In addition, some other ways have been applied, such as stereo vision^28,29 and vision and IMU combination.^30,31 It is assumed that the IMU has the ability to provide a good scale estimation for the mono-vision system. Wenzel et al.³² used a Wii remote IR camera as main sensor, which allows robust tracking of a pattern of IR lights in conditions without direct sunlight. In our preliminary work, one multi-view navigation system³³ has also been reported, that employed hybrid vision measurements to estimate UAV pose.

Based on the work described above, it is therefore thought that feature detection and recognition would be a key issue with regard to localization precision. Moreover, for a complete landing, the vision should have the ability to work well from far and close with the landing spot. To extend vision detection and localization range, a hierarchical method is studied in this work.

Object detection and pose recovery

The UAV localization with respect to an object in an unknown environment is a complex but solvable problem that can be achieved with either single camera or stereo cameras. In this work, a set of friendly artificial markers have been set to construct a landing object, as shown in Figure 1. The corresponding feature detection and pose recovery methods are explained in the following section.

Figure 1.

Landing object and feature description inside.

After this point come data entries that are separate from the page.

Within r2SCAN+rVV10, the (021) face of PrB2O4Cl (P2_1) is found to have a surface energy of 1.1 J/m^2.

{"formula": "Mg₂Cd₂HgTeSe₄", "sg": "C2, #5", "xc": "vdW-DF-cx", "me* [m₀]": 0.11}
{"formula": "Ta3Mo3Al2C4", "sg": "P3m1", "xc": "MACE-MPA-0 (machine-learned potential)", "elastic stiffness constant C44 [GPa]": 134.3}
{"formula": "TiSi", "sg": "Cmmm, #65", "case": "(010)-oriented surface, 18.8 Å thick layer", "xc": "WC", "density of states N(E) averaged over approximately EF ± 0.2 eV [states/eV per atom]": 0.671}
{"formula": "HfPtSe₃Te", "sg": "P3m1, #156", "case": "at a (0001) biaxial strain of -1%", "xc": "optB88-vdW", "density of states N(E) averaged over approximately EF ± 0.4 eV [states/eV per atom]": 0.221}
{"formula": "SnO₂", "sg": "P3₂21, #154", "case": "(0001)-oriented surface, 10.4 Å thick layer", "xc": "SevenNet-0+D3(BJ) (machine-learned potential)", "surface energy per unit area [J/m^2]": 0.88}
{"formula": "Pt₄Al₂P₃I₃", "sg": "P3m1, #156", "xc": "r2SCAN", "remark": "doubtful: it includes the strain energy of another functional's geometry", "formation energy from the elements [eV/atom]": -0.33}
{"formula": "IrNiSi₂", "sg": "Pmc2₁, #26", "case": "(010)-oriented surface, 17.9 Å thick layer", "xc": "PBE", "mean distance to the closest neighbouring atom [Å]": 2.334, "geometric slab thickness excluding atomic radii [Å]": 16.81, "minimum nearest-neighbour distance [Å]": 2.312}
{"formula": "HfZrGe₂O₈", "sg": "I4̄, #82", "xc": "LDA", "remark": "doubtful: it includes the strain energy of another functional's geometry", "formation energy from the elements [eV/atom]": -2.99}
Calculated properties

Compound & Space group & Case & Method & Calculated energy band gap [eV] \\
\hline
orthorhombic FePd$_{5}$Cu$_{6}$ (001) & #71 & 5.7 Å thick film & DFT-PBEsol & 0.00 \\
AuCu4Mg4 & I4/mmm & - & DFT-HSE06 & 0.00 \\
monoclinic Pt$_{5}$Cu & #12 & - & r2SCAN+SOC & 0.00 \\
Y6PSe3S2 & C2/m & (010) surface, 11.8 Å film & DFT-HSE06 & 0.00 \\
tetragonal BaPt$_{2}$Zn$_{2}$ (100) & #139 & 8.6 Å thick film & DFT-PBEsol & 0.00 \\
Ag2PdSn & P-6m2 & (11-20) surface, 9.0 Å film & DFT-HSE06 & 0.00 \\
monoclinic Nb$_{2}$Te$_{3}$ (010) & #12 & 7.3 Å thick film & DFT-HSE06 & 0.00 \\
Y2SiSe & R-3m & (11-20) surface, 12.1 Å film & mBEEF & 0.00 \\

Computed values

* Sr2AlGeAs (P21/m): PET-OMat-S (machine-learned potential) G_VRH 16.68 GPa, Hill Young's modulus EH 42.61 GPa, Hill-averaged Poisson ratio 0.278, polycrystalline P-wave velocity 3.752 km/s, vt (polycrystal) 2.082 km/s, θD from elastic constants 221.7 K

Calculated properties

r²SCAN run on amorphous InGaZnO4 cooled from the melt at 270 K/ps, In atom (bonded to 6 O; 3.89 Å from the defect) at an O vacancy (charge 0; the missing O was bonded to 2 In and 1 Ga; nearest metals In at 1.7 Å, In at 2.1 Å, Ga at 2.4 Å, Ga at 3.1 Å and Ga at 3.4 Å) (remark: such values missed their lab check, which had only other elements; a learned potential made the glass; the structure isn't a minimum in HSE06) finished: ¹¹⁵In NMR quadrupolar coupling parameter C_Q = -209 MHz, quadrupolar asymmetry = 0.75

Feature description and detection method

One desires to calculate the UAV position and orientation reliably using the designed artificial markers of the landing object. Inspired from QR code popularly applied in the field of current information recognition, three artificial markers (black and white rectangles), denoted as Top, Right and Bottom, can be detected and recognized robustly. First, each marker is segmented from the background using contour extraction and statistics. We converted original gray image to binary format by thresholding operation. The “findContours” function in OpenCV has the ability to retrieve contours from the binary image using the algorithm.³⁴ Contours can be explained simply as a curve joining all the continuous points along the boundary, having same color or intensity. They are used for fiducial marker detection and recognition. Thus, there would be two contours to be detected for each boundary between white and black. It means that a fixed number (six) of contours would be obtained for each complete fiducial marker, as shown in Figure 1. These markers can be recognized robustly by counting the detected contours. The contour c1 which has five child-contours (c2-c6) is thought to be the boundary of one fiducial marker. Using such a way, other two fiducial markers can also be recognized.

Then, Top marker can be recognized by calculating the straight-line distances between any two markers. The distances between the markers are $l 1$ , $l 2$ , and $l 3$ , respectively. The line $l 3$ between Right and Bottom markers is the longest one. Therefore, the Top marker can be determined by judging whether it is on the line $l 3$ or not. Finally, Right and Bottom markers are also determined by analyzing the slope k of $l 3$ and the distance $l 4$ from Top marker to the line $l 3$ . For example, when $k < 0$ and $l 4 < 0$ , the direction of the object is thought to be in the northern and Right marker is on the right of Bottom marker. It should be noted that the top of the image is assumed to be north.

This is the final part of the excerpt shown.